Recent writing includes ‘Not Yet There: Endless Searches and Irresolvable Quests’ in Telling Stories: Countering Narrative in Art, Theory and Film (Cambridge Scholars Press, 2009); ‘Over and Over, Again and Again’ in Failure, (Documents of Contemporary Art Series, Whitechapel/MIT, 2010) and in Contemporary Art / Classical Myth (Ashgate Press, 2011); ‘Performing Stillness: Community in Waiting’ in Stillness in a Mobile World (Routledge, 2011); ‘The Restless Line, Drawing’ in Hyperdrawing: Beyond the Lines of Contemporary Art (I.B.Tauris, 2011); ‘Distancing the If and Then’ in Drawing a Hypothesis: Figures of Thought (Springer, 2011); ‘Border Crossing: Practices for Beating the Bounds’ in Liminal Landscapes, (Routledge, 2011) and ‘Towards an Emergent Knowledge of the Margins’ in Emerging Landscapes: Between Production and Representation, (2012).
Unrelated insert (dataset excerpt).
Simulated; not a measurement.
{"formula": "TlBa2ReO6", "space_group": "R-3", "property": "relaxed structure and formation energy", "method": {"name": "r²SCAN", "program": "our DFT code", "known_error": "On oxides and halides in our tests, it missed measured formation enthalpies by 0.07 eV per atom and volumes by 1% on average. Its competing phases and elements may have used any of our builds. Put on one zero, their energies agreed within 0.13 meV per atom in nine of ten, but about one magnetic run in fifty ended in another state."}, "notes": ["A learned potential took the relaxation's first steps, and DFT finished it. No distortion of lower symmetry was looked for, except any that an order of spins or orbitals brings, so the crystal may be unstable against one.", "The values with spin–orbit coupling rest on a further run, with no atom moved. All the others leave it out. In our tests on six compounds, our DFT code and VASP differed by 0.01 eV per atom on average in the coupling's effect on the formation energy.", "The hull is built from a list of measured and predicted phases of these elements, in the same method. Most of those were relaxed by a learned potential and then loosely by DFT, which in a few left the potential's cell as it was.", "In our tests the cohesive energies of 22 transition metals missed by 0.4 eV per atom on average, and a compound carries its elements' errors in proportion.", "Without spin–orbit coupling, which lowers free atoms of Tl, Pb, Bi and Po, the cohesive energy is too high.", "Through its 6 O, Tl shares faces with 2 Ba, edges with 6 Ba, and corners with 6 Re. Through its 9 O, Ba shares faces with 1 Tl and 1 Re, edges with 3 Tl, 6 Ba and 3 Re, and corners with 6 Ba. Through its 6 O, Re shares faces with 2 Ba, edges with 6 Ba, and corners with 6 Tl.", "Our list of phases has no other structure of this formula, so none was compared.", "The gap in r²SCAN is typically 20 to 30% too narrow, by our tests.", "With spin–orbit coupling a gap in r²SCAN is usually too narrow, so it needn't be nearer the real one than the gap without."], "structure": {"cell": {"a": 6.39, "c": 14.371}, "sites": [["Tl", "3a", 0, 0, 0], ["Ba", "6c", 0, 0, 0.2567], ["Re", "3b", 0, 0, 0.5], ["O", "18f", 0.0331, 0.2546, 0.576]], "relaxed_in": "r²SCAN", "before_relaxation": {"source": "a calculated one from the Alexandria database", "space_group": "R-3", "cell": {"a": 6.476, "c": 14.629}, "sites": [["Tl", "3a", 0, 0, 0], ["Ba", "6c", 0, 0, 0.2591], ["Re", "3b", 0, 0, 0.5], ["O", "18f", 0.0315, 0.2543, 0.5759]]}}, "values": {"formation_energy_eV_per_atom": -2.242, "energy_above_hull_meV_per_atom": 28, "cohesive_energy_eV_per_atom": 5.32, "band_gap_eV": 1.67, "gap_is_direct": true, "least_direct_gap_eV": 1.67, "density_g_per_cm3": 7.46, "volume_Å3_per_atom": 16.94, "magnetic_order": "none", "formation_energy_with_spin_orbit_eV_per_atom": -2.22, "band_gap_with_spin_orbit_eV": 1.55, "least_direct_gap_with_spin_orbit_eV": 1.55, "dimensions_of_bonding": 3, "is_polar": false, "nearest_neighbours_Å": {"Re–O": 1.88, "Ba–O": 2.64, "Tl–O": 2.69}, "neighbours": {"Tl": "6 O at 2.69 Å [TlO₆ octahedron, angles 81 to 99°]", "Ba": "9 O (3 at 2.64, 3 at 2.85 and 3 at 3.36 Å) [3 more O at 3.83 Å]", "Re": "6 O at 1.88 Å [ReO₆ octahedron]", "O": "1 Re at 1.88 Å, 3 Ba (1 at 2.64, 1 at 2.85 and 1 at 3.36 Å) and 1 Tl at 2.69 Å"}, "shortest_distances_of_other_pairs_Å": {"Ba–Re": 3.5, "Tl–Ba": 3.69}, "lowest_mixture_of_other_formulas": [{"formula": "Ba16Re6O37", "space_group": "C2/m", "share_of_atoms": 0.738, "formation_energy_eV_per_atom": -2.635, "structure_is_from": "the Materials Project"}, {"formula": "Tl3ReO5", "space_group": "P3_1", "share_of_atoms": 0.225, "formation_energy_eV_per_atom": -1.343, "structure_is_by_analogy": true}, {"formula": "Tl2O", "space_group": "R-3m", "share_of_atoms": 0.037, "formation_energy_eV_per_atom": -0.664, "structure_is_from": "the Materials Project"}], "energy_above_that_mixture_meV_per_atom": 28}, "notes_on_the_results": {"notes": ["The formation energy is relative to hcp Tl, bcc Ba, hcp Re and O₂ molecules.", "No moments survive from a start with parallel spins.", "The band gap is direct, at the zone-boundary point k = (0.5, 0, 0.5). Here k is in the reciprocal axes of the conventional cell."]}, "run_times": {"relaxation_and_ground_state": ["The learned potential PET-MAD, first guess at the structure, which DFT may not use (10 atoms): 9 s on 4 vCPUs (Intel Xeon).", "Our DFT code, r²SCAN single point, 3 runs (10 atoms): from 4 s (50 k-points) to 12 s (6×6×6 k-mesh) on 4 vCPUs (Intel Xeon), summing to 25 s.", "Our DFT code, r²SCAN relaxation (10 atoms, 4×4×4 k-mesh, 5 steps): 8 s on 4 vCPUs (Intel Xeon).", "Our DFT code, r²SCAN single point with band energies, 2 runs (10 atoms, 4×4×4 k-mesh): 9 s (bands at 34 k-points) and 16 s (bands at 80 k-points) on 4 vCPUs (Intel Xeon).", "Our DFT code, r²SCAN+SOC single point with band energies (10 atoms, 50 k-points, bands at 7 k-points): 10 s on 4 vCPUs (Intel Xeon).", "Our DFT code, r²SCAN+SOC single point with band energies (10 atoms, 50 k-points, with a search for the band edges over many further k-points): 5 s on 16 vCPUs (AMD EPYC).", "Together these used 6.5 vCPU-minutes."]}}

Cocker has also written texts for exhibition catalogues and journals including Frieze, Dance Theatre Journal, The Art Book, a-n, engage, drain, m/c, Journal of Writing in Creative Practice and artandresearch


Whilst embracing the potential of the essayistic (as a tentative effort or trial), Cocker's practice includes experimental, performative and collaborative approaches to producing texts parallel to and as art practice. As a practice-based enquiry, Not Yet There is shaped by an interdisciplinary, hybridized approach, operating restlessly along the threshold of writing/art. Cocker’s practice embraces performative, invitational, propositional and even cartographic models for producing texts. Processes of appropriation, extraction, fragmentation, listing, footnoting and cross-referencing have become critical methods for attempting to produce 'openings' rather than drawing conclusions, or for appearing purposeful whilst remaining without clear or discernible intent. Ongoing art-writing projects include the development of a serialized form of prose-poetry collectively entitled Condensations, comprising examples such as ‘The Yes of the No!’ and ‘Making Room for Manoeuvre; or, Ways of Operating Along the Margins’; alongside a series of Close Readings where the act of attending to various critical texts 'close-up' renders them unintelligible. Cocker's practice often involves the slippage between writing on page, to performance in time, between still and moving image, between individual and collective action. 

Cocker often works in collaboration with other artists: these have included working in dialogue with the performance-based collective Open City from 2007 - 2010; an ongoing project entitled Re - with Rachel Lois Clapham, iterations of which have been presented in Afterlive  (Norwich Arts Centre, 2010), Unfixed  (Flat Time House, The John Latham Archive, London, 2010); Writing (the) Space, (Wild Pansy Press Project Space, Leeds, 2011), and Accidentally on Purpose (Quad, Derby, 2012) and a collaboration with Clare Thornton, entitled Tacturiency. From 2011 Cocker has collaborated with artist Nikolaus Gansterer on a series of performance-lecture entitled Drawing on Drawing a Hypothesis, presented at M_HKA, Antwerp; KNAW, Amsterdam; Kunsthalle Project Space, Vienna and NGBK, Berlin, and as part of 'An Exhibition on the Study of Knowledge', Stadtpark Forum, GrazCocker is a member of the Publishing Advisory Group for the Live Art Development Agency, part of the Editorial Board for Architecture and Culture, and a peer-reviewer for the online publications TRACEY, Rhizomes and the Journal of Artistic Research.